Web Application Performance and the Support Organization

Web Application Performance and the Support Organization

When working with clients on web application performance optimization, I often ask for a view of operational costs and overall profitability. Did your eyes just glaze over? Don’t fret. That’s the response I usually get!

The point of my question isn’t necessarily to see the numbers, but to drive home the point that poor web application performance not only increases the incidence of support requests, it also hits in other areas.

Very few organizations take the time to calculate their Cost Per Operational Minute (CPOM) of their support center, and have their data blessed by their CFO as accurate. Note that this metric is quite distinct from Cost Per Incident (CPI).

Here’s a concrete example…

One of my clients in the web application hosting (SaaS) space advertises support for several thousand concurrent users. However, one of their customers experienced performance degradation at only 10% of that workload. This resulted in a Severity 1 incident being generated.

Because of its “Sev 1” status, the CIO was looped into the issue. And then his subordinate VP, Director, Managers…and ultimately yours truly.

It took about a week to get to the bottom of the issue, after numerous meetings, email threads, etc. Ultimately, it turned out that the customer’s database was improperly tuned – a problem I solved in 10 minutes. But the endeavor spun up the organization to the tune of $15,000 of lost productivity, by my estimates.

Given a 24x7 system has about 10,000 minutes a week of uptime, this incident added about $1.50 to the CPOM. That might not sound like a lot, but consider this was just ONE incident. Also, if there were an SLA for this application, this one issue’s costs would be multiplied by all affected customers.

With this story in mind, and armed with the data from your case management system on volume, duration and escalations, you can then put a dollar cost tag on the actual cases you have. I also suggest including estimates of opportunity costs – since your team is actively engaged in dealing with these preventable issues, they had to delay work elsewhere – such as product development, training, etc.

I want my clients to have an equally precise view of operational costs and overall profitability. It’s insufficient to simply total up all your FTEs salaries, add X% for overhead, and divide by your incident volume, arriving at a “cost per incident” estimate. Yes, I know you’ve done it.

The starting point is a profitability analysis that identifies all of your support organization’s operational costs. If your support or service management team doesn’t have the bandwidth or the expertise to lead this effort, I can help. Whether you undertake this effort on your own or retain me for the project, it is vital in order to build an effective baseline for decision-making — and to establish the support organization as more than just a necessary evil.

Life After Support

Beyond support, there are also implications for Marketing and Customer Success. Poor web application performance will create chatter in the customer community (read: bad press), and may discourage prospects. It also can have an impact on customer retention, lowering both revenues and overall company valuation. The key to getting your voice heard is to have your data at hand and your CFO’s backing on the financial implications.

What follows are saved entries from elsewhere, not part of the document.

La2TiVO6 (space group Fm-3m, cubic)
functional: MS2
average DOS within approximately ±0.2 eV of the Fermi level: 0.337 states/eV per atom
spin polarisation near the Fermi level: 18.47 %
maximum atom-resolved spin moment: 1.829 Bohr magnetons

YInGa2O6 (space group P-3m1, trigonal)
functional: LAK
CBM effective mass: 0.34 m₀

Sn2Si3CGe4 (space group R3m)
functional: PBEsol
formation energy: 0.28 eV per atom

AuGaS2 (space group R-3m, rhombohedral)
functional: LDA
mean atomic volume: 19.4 Å³/atom

ordered Cd0.5Zn0.5Se (space group P3m1, trigonal), -3% uniaxial strain along [1-100]
functional: PBEsol
theoretical Eg (direct): 0.543 eV
measured: unstrained Cd0.5Zn0.5Se (alloy, F-43m): band gap 2.1 eV (experimental value quoted from Adachi's 2009 compilation)

WMoS2Se2 (space group P-6m2, hexagonal)
functional: PBE+D3(BJ)
CBM effective mass: 0.64 m₀

NbZrN2 (space group P4/mmm, tetragonal), on the lattice of HfZrN2
functional: PET-OMAD-S (machine-learned potential)
remark: without LO-TO splitting
top zone-centre optical mode: 476 cm⁻¹

Ca2SnPBr3 (space group P4/mmm, tetragonal), +1.5% uniaxial strain along [100]
functional: r²SCAN
cell length c: 5.856 Å
density: 3.722 g/cc
average nearest-neighbor distance: 2.933 Å
shortest Br–neighbor distance in the first coordination shell: 2.928 Å
longest Br–X distance (X = first-shell neighbor): 3.015 Å
average lateral strain: -0.179 %

GST225 (Ge2Sb2Te5) (space group Cm, monoclinic), -3% biaxial strain in the (001) plane
functional: PBEsol
lattice parameter along the a axis: 12.95 Å
b lattice parameter: 5.830 Å
cell length c: 9.274 Å
density: 6.637 g/cc
average nearest-neighbor distance: 2.835 Å
shortest Ge–neighbor distance in the first coordination shell: 2.742 Å
measured: unstrained Ge2Sb2Te5 (trigonal, P-3m1): density 6.35 g/cm³ (single crystal, X-ray density)

AgInFe2Te4 (space group I-42m), +0.75% biaxial strain in the (001) plane
functional: MACE-MPA-0 (machine-learned potential)
mean atomic volume: 31.5 Å³/atom

Sr3ZrTi2O9 (space group P-3m1, trigonal), -1.5% biaxial strain in the (11-20) plane
functional: PBEsol
mean atomic volume: 12.3 Å³/atom

B2 MgSc, -2% uniaxial strain along [110]
functional: PBEsol
frequency of the lowest Γ-point optical mode (negative values denote imaginary frequencies): 261.4 cm⁻¹

4H-germanium carbide, -1% biaxial strain in the (0001) plane
functional: PBEsol
harmonic mean of the directional hole effective masses: 0.460 m₀
strain energy: 3.987 meV atom⁻¹
average in-plane stress (tensile positive): -5.153 GPa

SnCO4 (space group Cc)
functional: SevenNet-l3i5 (machine-learned potential)
formation energy: -1.17 eV per atom

MnLi2Sn (space group Fm-3m, cubic)
functional: PBE
mean atomic volume: 16.6 Å³/atom

stannous selenide (SnSe), two-dimensional structure
functional: PW91
remark: without LO-TO splitting
top zone-centre optical mode: 195 cm⁻¹

Al6P5As (space group Pm)
functional: PBEsol
harmonic mean of the directional hole effective masses: 0.330 m₀

La2AgInSb4 (space group P-4m2, tetragonal), at 3 GPa
functional: TPSS
average DOS within approximately ±0.2 eV of the Fermi level: 0.451 states/eV per atom

BaCaTi2O6 (space group Fm-3m, cubic), +0.75% biaxial strain in the (111) plane
functional: optB88-vdW
theoretical band gap Eg: 1.77 eV

HfO2 (space group Pca21), -0.5% uniaxial strain along [100]
functional: MACE-MPA-0 (machine-learned potential)
mean atomic volume: 11.2 Å³/atom
measured: unstrained HfO2 (P21/c): volume 11.53 Å³/atom (diffraction)

NiCoIn (space group P63/mmc, hexagonal), on the lattice of NiAuIn
functional: PBEsol
average DOS within approximately ±0.2 eV of the Fermi level: 1.601 states/eV per atom
spin polarisation near the Fermi level: -65.06 %
maximum atom-resolved spin moment: 1.419 Bohr magnetons

In5Ga3S8 (space group P3m1)
functional: r2SCAN+D3(BJ)
formation energy: -0.74 eV per atom

Hf2Nb2CrN5 (space group R3m, rhombohedral), -3% biaxial strain in the (0001) plane
functional: PBEsol
lattice parameter along the a axis: 3.017 Å
cell length c: 38.38 Å
density: 10.95 g/cc
average nearest-neighbor distance: 2.144 Å
shortest Hf–neighbor distance in the first coordination shell: 2.176 Å
longest Hf–X distance (X = first-shell neighbor): 2.182 Å

Fe3Co3Si2 (space group R3m, rhombohedral), -1% biaxial strain in the (0001) plane
functional: LDA
lattice parameter along the a axis: 3.841 Å
cell length c: 19.15 Å
density: 8.155 g/cc
average nearest-neighbor distance: 2.347 Å
shortest Co–neighbor distance in the first coordination shell: 2.341 Å
longest Co–X distance (X = first-shell neighbor): 2.416 Å

ordered Zr0.5Hf0.5O2 (space group P21/m, monoclinic)
functional: PBE
remark: doubtful
harmonic mean of the directional hole effective masses: 1.239 m₀

ordered Sn0.25Si0.75O2 (space group Fmm2, orthorhombic), at 3 GPa
functional: PBE
mean atomic volume: 19.9 Å³/atom

MoCoSi (space group F-43m, cubic)
functional: PET-OMat-S (machine-learned potential)
GH: 66.28 GPa
aggregate Young's modulus Y (VRH): 176.8 GPa
C11: 268.3 GPa
C12: 131.3 GPa
C44: 64.82 GPa
VRH Poisson's ratio: 0.334

ordered InP0.8As0.2 (space group R3m, rhombohedral)
functional: PET-MAD-S 1.6 (machine-learned potential)
B0: 63 GPa

orthorhombic magnesium germanium nitride (space group Pna21, orthorhombic)
functional: PBEsol
static dielectric constant κ: 9.2

hexagonal disodium carbonate, +3% biaxial strain in the (0001) plane
functional: PET-OMAD-S (machine-learned potential)
mean atomic volume: 12.7 Å³/atom
measured: unstrained Na2CO3 (C2/m): volume 11.56 Å³/atom (295 K, diffraction)

ordered ZnS0.5Se0.5 (space group Pmn21, orthorhombic), +1.6% biaxial strain in the (010) plane
functional: r²SCAN
longest Zn–X distance (X = first-shell neighbor): 2.464 Å
εzz (z normal to the (010) plane): -1.244 %

MgTe (space group F-43m)
functional: HSE06
theoretical Eg (direct): 3.099 eV
measured: band gap 3.6 eV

Retail isn’t the Only Vertical Affected by Poor Web Application Performance

A great deal of attention is placed on retail performance because retail metrics are easy to capture. Correlating page load times with e-commerce conversion rates is trivial. But performance affects other verticals as well. Media, travel, finance, etc. If there are real people using your service online, then those people’s behavior is susceptible to changes wrought by faster or slower web pages. I have yet to encounter a business that, after gathering enough user data and identifying the right metrics, didn’t find a correlation between performance and their business.

Your Challenge

How are you regularly testing and measuring the impact of poor web application performance on your business? Do you know how to do this?